**What to do:**
Return exactly the lines below, starting with the one that has "3R-CuAlO2 & - &" and going on through the one that has "monoclinic Al2TeSSe &".
• • • •
Calculated properties

compound & symmetry & system & method & remark & result & experiment \\
\hline
GaPO4 & I-4 & - & HSE & - & volume 15.4 Å³/atom & GaPO4 (P3121): volume 12.60 Å³/atom (173 K, diffraction) \\
Ti4InPb & Amm2 & 1 + 1 superlattice & GGA-PBEsol & doubtful: it relaxed to a cell whose proportions differ from the given one's by over 8% & volume 18.2 Å³/atom & - \\
monoclinic ThPbS3 & #11 & - & MACE-MPA-0+D3(BJ) (machine-learned potential) & - & formation enthalpy -1.51 eV per atom & - \\
Zr4Mn3Rh & P4/mmm & - & r²SCAN & doubtful: two programs disagree under PBEsol & index of refraction at 589 nm 2.374; extinction coefficient κ (λ = 589 nm) 2.565 & - \\
3R-CuAlO2 & - & - & GGA-PBEsol & - & volume 9.9 Å³/atom & volume 10.04 Å³/atom (diffraction) \\
orthorhombic Co2AlGaGe2 & #26 & 1:1 superlattice & PET-OMat-S (machine-learned potential) & - & formation enthalpy -0.26 eV per atom & - \\
trigonal Sr2AgHgBi2 & #156 & 2:2 superlattice & r²SCAN & - & B0 37 GPa & - \\
Ca6Sn2O & P-3m1 & - & GGA-PBEsol & - & volume 25.6 Å³/atom & - \\
monoclinic Ir2Sn2SeS & #7 & 2:2 superlattice & mTASK & - & calculated energy gap 0.73 eV & - \\
monoclinic AuRhS2 & #13 & - & HISS & - & calculated energy gap 1.33 eV & - \\
trigonal ZrNiCuAl & #164 & - & PBEsol+DMFT & - & long-time d-shell moment in the paramagnet (maximum over sites) 0.061 Bohr magnetons; largest instantaneous d-shell moment m_inst 1.020 Bohr magnetons; effective mass enhancement 1.083 & - \\
orthorhombic Nb5Cr & #65 & - & r²SCAN & - & calculated energy gap 0.00 eV & - \\
FeCoPt2Ni2 & P-6m2 & 2 + 2 superlattice & r²SCAN & - & magnetic moment 1.26 μ_B/atom & - \\
monoclinic Al2TeSSe & #9 & - & r²SCAN & - & calculated energy gap 2.94 eV & - \\
tetragonal Sc2Te3 & #109 & - & WC & - & conduction-band effective mass 2.71 mₑ & - \\
tetragonal LaCoGa2Bi & #123 & - & LDA & - & mean density of states in a window of roughly ±0.4 eV centred on EF 0.660 states/eV per atom & - \\
CdBr2 & - & free-standing 2D crystal, parallel-stacked bilayer with Br directly above non-interfacial Br & PBEsol+D3 & - & calculated minimum direct band gap 2.964 eV & - \\
AgCuCoSn & Pmmm & - & HSE & - & formation enthalpy 0.33 eV per atom & - \\
NiZnGa & P42/mmc & - & SCAN+rVV10 & - & mean density of states in a window of roughly ±0.4 eV centred on EF 0.350 states/eV per atom & - \\
rhombohedral NbSeS & #160 & 2:2 superlattice & r2SCAN+D3(BJ) & - & mass density 5.465 g/cm^3; average nearest-neighbor distance ⟨dNN⟩ 2.535 Å; lattice constant a 3.393 Å; c lattice constant 37.30 Å; avg. distance from Se to its 3 NNs 2.585 Å; avg. distance from S to its 3 NNs 2.487 Å & - \\
orthorhombic Fe3Co & #59 & - & r²SCAN & doubtful: it relaxed to a cell whose proportions differ from the given one's by over 8% & volume 11.8 Å³/atom & - \\
monoclinic Hf2Ta2InGa & #13 & 2:2 superlattice & GGA-PBEsol & - & volume 18.8 Å³/atom & - \\
orthorhombic TaNbB3 & #38 & 1:1 superlattice & PET-OMat-S (machine-learned potential) & - & Voigt–Reuss–Hill shear modulus 203.6 GPa; isotropic Young's modulus in the Voigt–Reuss–Hill (VRH) scheme 490.0 GPa; largest normal-mode wavenumber at the simulation cell's Brillouin-zone center 770.5 cm^-1; Poisson's ratio (Hill) 0.204; polycrystalline longitudinal elastic wave velocity vl 7.384 km s⁻¹; polycrystalline transverse sound velocity 4.505 km s⁻¹ & - \\
tetragonal Zn4SSe3 & #121 & - & GGA-PBEsol & - & harmonic mean of the directional hole effective masses 0.251 mₑ & - \\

DFT results

When a (010)-oriented Cs2Hg3I8·H2O surface (Cm, #8) (HgI-terminated, with I beneath, from the bulk band edges) is calculated with HSE, the EA is 4.22 eV.
We ran r2SCAN+U on a (241)-oriented Mg3VO4 surface (Cmmm, #65) (Mg3VO4-terminated, with Mg3VO4 beneath, from the bulk band edges) and found that its EA is 1.28 eV.
We ran HSE on a (111)-oriented Ba2LaInSe4 surface (P2/m, #10) (Se-terminated, with Ba2LaInSe2 beneath, from the bulk band edges) and found that its EA is 2.90 eV.
When a (101)-oriented chalcopyrite silver indium ditelluride surface (Ag-terminated, with Te and Ag beneath, from the bulk band edges) is calculated with r2SCAN+rVV10, the EA is 4.59 eV.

Q: What does r2SCAN give for F at the [1-10] Σ11 (113) symmetric tilt grain boundary in bcc Mo (solute concentration at the boundary of 1 atom/0.99 nm²) (remark: this method missed its lab check)?
A: The segregation energy from a substitutional site in bulk Mo (negative if bound) (most stable site) is -2.75 eV.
| Formula | Symmetry | System | measured | Method | Remark | Maximum zone-center phonon frequency (no LO-TO splitting) [cm^-1] |
|---|---|---|---|---|---|---|
| strontium hexafluorogermanate | R-3m, No. 166 | - | - | LDA+U | without LO-TO splitting | 624 |
| BaAl$_2$SiSn | P3m1, No. 156 | - | - | PET-OMAD-S (machine-learned potential) | without LO-TO splitting | 305 |
| LaBiO$_2$Se | P2$_1$/m, No. 11 | - | - | MACE-MPA-0 (machine-learned potential) | without LO-TO splitting | 392 |
| gadolinium niobate | I4$_1$/amd, No. 141 | using the GdVO$_4$ cell parameters | - | PBE0 | without LO-TO splitting | 989 |
| GeSe2O6 | P21/c | -0.5% biaxial strain in the (100) plane | - | r²SCAN | without LO-TO splitting | 855 |
| CsHI2 | I4/mcm | - | - | sX-LDA | without LO-TO splitting | 724 |
| Mg2YAu2 | I4/mmm | - | - | LDA | without LO-TO splitting | 360 |
| barium bismuth oxyborate | C2/m, No. 12 | - | - | SevenNet-l3i5 (machine-learned potential) | without LO-TO splitting | 1204 |
| hafnium oxide | Pmn2$_1$, No. 31 | [100], [010] shear strain component = +2.25% | unstrained HfO2 (P21/c): highest zone-centre phonon = 773 cm⁻¹ (Raman scattering) | r²SCAN | without LO-TO splitting | 692 |
| Ta$_2$Ti$_2$GeSi | P4mm, No. 99 | - | - | r²SCAN | without LO-TO splitting | 419 |
| Ta2CoAl3 | R-3m | +0.5% uniaxial strain along [11-20] | - | EAM (force field) | doubtful: it relaxed to a cell whose proportions differ from the given one's by over 8%; without LO-TO splitting | 451 |
| tetragonal strontium molybdate | - | +4.5% equibiaxial strain in (100) | unstrained SrMoO4 (I41/a): highest zone-centre phonon = 887 cm⁻¹ (powder, Raman) | r²SCAN | without LO-TO splitting | 896 |
| CsK$_3$H$_4$ | I4/mmm, No. 139 | at a pressure of 1.5 GPa | - | r²SCAN | without LO-TO splitting | 785 |
| MgHf2Zr | P4mm | - | - | PET-MAD-S 1.6 (machine-learned potential) | without LO-TO splitting | 218 |
| In$_6$P$_5$As | P-4m2, No. 115 | - | - | PBEsol | without LO-TO splitting | 326 |
| LaPdZnSi2 | I-4m2 | on the lattice of LaPdZnGe2 | - | PBEsol | without LO-TO splitting | 343 |
| BaPdInAl | R3m | - | - | PBEsol | without LO-TO splitting | 270 |
| Ba$_2$PdAuP$_2$ | P-6m2, No. 187 | - | - | r²SCAN | without LO-TO splitting | 246 |
| In$_3$Ga$_2$P$_4$Sb | Cm, No. 8 | [100], [010] shear strain component = +2.25% | - | HSE06 | without LO-TO splitting | 360 |
| AgIn$_2$PSe$_2$ | I-4m2, No. 119 | -1% equibiaxial strain in (001) | - | r²SCAN | without LO-TO splitting | 319 |
| MgY$_3$N | Pm-3m, No. 221 | -1.5% equibiaxial strain in (001) | - | PBEsol | without LO-TO splitting | 381 |
| Ge3Si6C | Cm | -1.5% uniaxial strain along [001] | - | PBEsol | without LO-TO splitting | 644 |
| CaMgAgAuCd | C222$_1$, No. 20 | using the CaMgAgAuZn cell parameters | - | r²SCAN | without LO-TO splitting | 266 |
| YFBr$_2$ | P6$_3$/mmc, No. 194 | - | - | rVV10 | without LO-TO splitting | 341 |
DFT results

Calculations on the reaction Si2H5* + H* → SiH2* + SiH4(g) (elimination from an adsorbed fragment; the group's SiH3 leaves with the other site's H) at two neighbouring rebonded atoms at a step's foot (Si-Si2H5 and Si-H) on otherwise hydrogen-terminated Si(001) 2x1 surface with rebonded SB-type steps (lateral cell area of 4.73 nm²) with r2SCAN+rVV10 yield a zero-point energy correction to the activation energy of -0.03 eV and a change in the reaction energy on including ZPE, with the products fully separated of -0.04 eV.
• • • •
**Task solution:**
3R-CuAlO2 & - & - & GGA-PBEsol & - & volume 9.9 Å³/atom & volume 10.04 Å³/atom (diffraction) \\
orthorhombic Co2AlGaGe2 & #26 & 1:1 superlattice & PET-OMat-S (machine-learned potential) & - & formation enthalpy -0.26 eV per atom & - \\
trigonal Sr2AgHgBi2 & #156 & 2:2 superlattice & r²SCAN & - & B0 37 GPa & - \\
Ca6Sn2O & P-3m1 & - & GGA-PBEsol & - & volume 25.6 Å³/atom & - \\
monoclinic Ir2Sn2SeS & #7 & 2:2 superlattice & mTASK & - & calculated energy gap 0.73 eV & - \\
monoclinic AuRhS2 & #13 & - & HISS & - & calculated energy gap 1.33 eV & - \\
trigonal ZrNiCuAl & #164 & - & PBEsol+DMFT & - & long-time d-shell moment in the paramagnet (maximum over sites) 0.061 Bohr magnetons; largest instantaneous d-shell moment m_inst 1.020 Bohr magnetons; effective mass enhancement 1.083 & - \\
orthorhombic Nb5Cr & #65 & - & r²SCAN & - & calculated energy gap 0.00 eV & - \\
FeCoPt2Ni2 & P-6m2 & 2 + 2 superlattice & r²SCAN & - & magnetic moment 1.26 μ_B/atom & - \\
monoclinic Al2TeSSe & #9 & - & r²SCAN & - & calculated energy gap 2.94 eV & - \\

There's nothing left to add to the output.